The sale of the Drendel Family Porsche collection last year at the Gooding Auction during the Amelia Island Concours set more records than we could count. So with that experience still fresh in our minds, and knowing that a 1973 Carrera RS had just sold for $550,000 at the Gooding Auction, we were hoping to see some serious action on Chassis #04 of this 1970 Porsche 908/3.
There was a lot of buzz before the auction and what appeared to be quite a bit of interest during the preview and bidder’s reception. As a result, when the 908 was rolled onto the auction block they opened the bidding at $750,000. A high price for sure, but one that was immediately accepted by a bidder in the reserved seating up front.
As the auctioneers worked on the crowd a short, but exciting, bidding war took place and the pricing quickly went north of $1,000,000. Things were looking good. We were up front by the turntable taking pictures so it was hard to see just who was bidding, but over the next five minutes the auctioneers worked the crowd providing more details on this former test mule.

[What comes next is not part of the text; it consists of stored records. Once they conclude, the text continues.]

## Ga2BNP2 (space group Cm, #8)
revPBE0 results
calculated band-gap energy: 1.73 eV

## Hf2N2S (space group P-3m1, #164), +0.75% uniaxial strain along [0001]
vdW-DF-cx results
energy relative to the unstrained structure: 0.549 meV/atom
uniaxial stress (+ tensile, − compressive): 1.628 GPa

## Ca2Mg2AsS2Cl (space group Imm2, #44)
LDA results
volume per atom: 21.0 A^3/atom

## Mg2HgZn2Te5 (space group R3m, #160), +4.5% shear strain between [0001] and [11-20]
LDA results
energy relative to the unstrained structure: 2.176 meV/atom
shear stress: 0.497 GPa

## TaV3C2N2 (space group P3m1, #156)
MS0 results
density of electronic states g(E) within roughly 0.2 eV on either side of the Fermi level: 0.684 states/eV per atom

## BaAu2SiTe3Se (space group Cm, #8)
LDA results
remark: doubtful: the gap is so narrow that the bands may be inverted
directional harmonic mean hole mass ⟨1/m_h*⟩⁻¹: 0.456 mₑ

## InGa2B2P5 (space group R3m)
PET-OMAD-S (machine-learned potential) results
bulk elastic modulus: 94 GPa

## BeZnSi2Sb3P (space group P1, #1)
r2SCAN results
directional harmonic mean hole mass ⟨1/m_h*⟩⁻¹: 0.198 mₑ
modulus of rigidity (Hill average): 44.70 GPa
aggregate Young's modulus Y (VRH): 109.7 GPa
frequency of the highest optical mode at Γ in the computed cell: 520.5 cm^-1
mixing enthalpy with respect to I-4 BeZnSi2P4 and I-4 BeZnSi2Sb4: 34.42 meV/atom
Hill-averaged Poisson ratio: 0.226

## VMo2Co9 (space group P-3m1)
r²SCAN+rVV10 results
volume per atom: 10.9 A^3/atom

## Ga2BP3 (space group Cmc21, #36), -0.75% uniaxial strain along [010]
r2SCAN results
min. optical phonon freq. at Γ (imag. as negative): 103.6 cm^-1
mean high-frequency relative permittivity: 9.730
n_avg (long-wavelength limit, mean over directions): 3.119

## YTiAu2Ge2 (space group P3m1, #156)
PBEsol results
Debye characteristic temperature from elastic data: 266.1 K

## HfSnO4 (space group P21/m, #11)
r2SCAN results
volume per atom: 11.5 A^3/atom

DFT results

r2SCAN+rVV10 gives BiCaClS2 (Pnma) a density of 4.52 g/cm³ and a cohesive energy of 4.00 eV/atom. HSE06 gives Ba3In2O6 (I4/mmm) a formation energy of -2.20 eV/atom. r2SCAN+U gives Na2MnScO3F (R3m) a formation energy of -2.81 eV/atom. GW (G₀W₀@HSE06) predicts that CsKTe2Zn (I4mm) (start: HSE06) has a calculated band gap of 3.71 eV. HSE06 gives AsB2Sb (I-42d) a formation energy of 0.13 eV/atom. r²SCAN gives quaternary Heusler CoFeMnSi a mass that the first step takes up as F2 of 2.4 %. r2SCAN+rVV10 predicts that Bi2Se3 (Fddd) has a magnetic moment of 0.00 μB/atom. HSE06+D3 gives BI3 (P63/mmc) a calculated least direct gap of 2.70 eV, a density of 3.46 g/cm³ and an energy above competing phases of 96 meV/atom. Experiment gives BI3 (P63/m) a density of 3.96 g/cm³ (298 K). r²SCAN predicts that RbOsO3 (P63/mmc) has a formation energy of -1.43 eV/atom. PBEsol+DMFT at 600 K predicts that CrLi2O3 (C2/c) (double counting: following, kelvin: 600) has a magnetic ions' share of the states at the poorer edge of that gap of 66 %. GGA-PBEsol gives SSbU (P4/nmm) a density of 9.91 g/cm³ and a states at Fermi level of 1.98 per eV per atom. r²SCAN predicts that CaNaO3Sc (C2/m) has a bulk modulus of 123 GPa. HSEsol predicts that Au3CsS2 (P-3m1) has a formation energy of -0.52 eV/atom. r²SCAN gives Ga4MnPt (P42/mmc) a magnetic moment of 0.00 μB/atom. GGA-PBE gives Al2CsI7 (I41) a density of 2.30 g/cm³, an energy above competing phases of 10 meV/atom and a cohesive energy of 2.57 eV/atom. r2SCAN+U+rVV10 predicts that Cs3Fe2Cl9 (P-3m1) has a formation energy of -1.67 eV/atom.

{"formula": "hexagonal Sr5InGa5", "sg": "P-6m2, No. 187", "xc": "r2SCAN", "remark": "metallic, and in good metals electrons carry most of the heat", "bulk over shear modulus": 1.79, "longitudinal sound speed [km/s]": 3.62, "transverse sound speed [km/s]": 2.05, "mean sound speed [km/s]": 2.28, "Debye temperature [K]": 223, "minimum lattice thermal conductivity [W/(m K)]": 0.47}
{"formula": "tetragonal Ca2RhN2", "sg": "I4/mmm, No. 139", "xc": "r2SCAN", "interband ε2 (3 eV)": 8.5, "interband ε2 (5 eV)": 2.7}
{"formula": "rhombohedral Cu6Ga", "sg": "R-3, No. 148", "xc": "r2SCAN", "states at the Fermi level [per eV per atom]": 0.31}
{"formula": "LTO La2CuO4", "xc": "r2SCAN", "electron mass (along a) [m_e]": 1.1, "electron mass (along c) [m_e]": 1.2}
{"formula": "triclinic (NH4)2Zn(H2P2O7)2·2H2O", "sg": "P-1, No. 2", "xc": "r2SCAN + spin-orbit coupling", "valence spin splitting [meV]": 0.00, "valence spin splitting coefficient α [eV Å]": 0.00, "conduction spin splitting [meV]": 0.00, "conduction spin splitting coefficient α [eV Å]": 0.00}
{"formula": "tetragonal V5MoAl2", "sg": "P-4m2, No. 115", "xc": "r2SCAN", "shear modulus [GPa]": 61.1, "Young's modulus [GPa]": 165, "Poisson ratio": 0.35, "density [g/cm³]": 6.02, "hydrostatic bulk modulus [GPa]": 178, "universal anisotropy index": 0.75}
{"formula": "cubic GaAl3As4", "sg": "P-43m, No. 215", "xc": "r2SCAN", "mean electron effective mass [m_e]": 0.17}
{"formula": "tetragonal Y2Ni4Ga3Al", "sg": "P-4m2, No. 115", "xc": "r2SCAN", "formation energy [eV/atom]": -0.6}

- monoclinic RuPSe (P2_1/c, No. 14), 300 K: r²SCAN median mean free path Λ of thermal energy carriers 100 nm, median group velocity of heat-carrying phonons 3.6 km s⁻¹, median relaxation time τ of the heat carriers 26 ps
- Na2SrMgBi2 (Pmc21), at 300 K: r2SCAN+rVV10 median mean free path Λ of thermal energy carriers 17 nm, median group velocity of heat-carrying phonons 1.6 km s⁻¹, median relaxation time τ of the heat carriers 10 ps
- KLiMn2Si4O12 (C2/m), at 600 K: r2SCAN+U median mean free path Λ of thermal energy carriers 2.7 nm, median group velocity of heat-carrying phonons 4.0 km s⁻¹, median relaxation time τ of the heat carriers 0.58 ps
- 2H-MoSe2, 600 K: r2SCAN+rVV10 median mean free path Λ of thermal energy carriers 57 nm, median group velocity of heat-carrying phonons 2.9 km s⁻¹, median relaxation time τ of the heat carriers 14 ps
- rhombohedral Ba2La2ZnW2O12 (R-3, No. 148), 300 K: r²SCAN median mean free path Λ of thermal energy carriers 25 nm, median group velocity of heat-carrying phonons 2.5 km s⁻¹, median relaxation time τ of the heat carriers 8.7 ps
- trigonal ZnS (P3m1, No. 156), 300 K: r²SCAN median mean free path Λ of thermal energy carriers 300 nm, median group velocity of heat-carrying phonons 2.5 km s⁻¹, median relaxation time τ of the heat carriers 98 ps
- CaGeO3 (C2/c), at 600 K: r²SCAN median mean free path Λ of thermal energy carriers 7.7 nm, median group velocity of heat-carrying phonons 3.0 km s⁻¹, median relaxation time τ of the heat carriers 2.4 ps
- MnAl2Te4 (I-4), at 600 K: r2SCAN+rVV10 median mean free path Λ of thermal energy carriers 39 nm, median group velocity of heat-carrying phonons 1.8 km s⁻¹, median relaxation time τ of the heat carriers 18 ps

Provenance for this Porsche 908/3 includes:
- Number four of 13 examples produced
- Just four private owners over 37 years
- Factory test-chassis of the Targa Florio-winning model that contributed to Porsche’s 1970 and 1971 Makes Championship
- Two-and-a-half-year restoration completed in 2005
- Recognized as authentic by the Porsche factory
- Exhibited with, and vintage raced against, some of Porsche’s greatest drivers
- Lightweight aluminum chassis with precise handling and powerful performance
- Ideal for vintage racing events and concours d’elegance
While anyone bidding on a Porsche in this price range already knows its complete history, the auctioneers ad-lib to fill time, give their people time to work bidders on the phone and for those in the crowd to decide just how high they want to go. RM obviously knows what they’re doing as bidding continue to creep up until it reaches $1,300,000 (that’s before any buyer’s premium). Unfortunately, that’s also where it stalls. Going no higher and having not met an undisclosed reserve (we got the feeling we were close to it) the Porsche 908/3 doesn’t sell.
Why Didn’t it Sell
When we originally posted about this Porsche we thought it would go for much higher than its estimate of $1,400,000 to $1,700,000. Obviously we were wrong. What we wondered is why? With so many other Porsches doing so well at other auctions, why didn’t this one sell? Was it the wrong car for the wrong crowd? Perhaps, but there was definitely money in the room and we saw a number of well known Porsche collectors. While we can’t say for sure, and it’s only our opinion (all though a number of people we spoke to agreed) we think there are probably some “stories” that go along with this 908/3. Combine that with the fact that this Porsche was/is a test mule vs. a racer with wins and events as part of its provenance and there’s a good chance this is why the hammer didn’t fall on a higher number.
What about you? Any thoughts on why this example didn’t sell?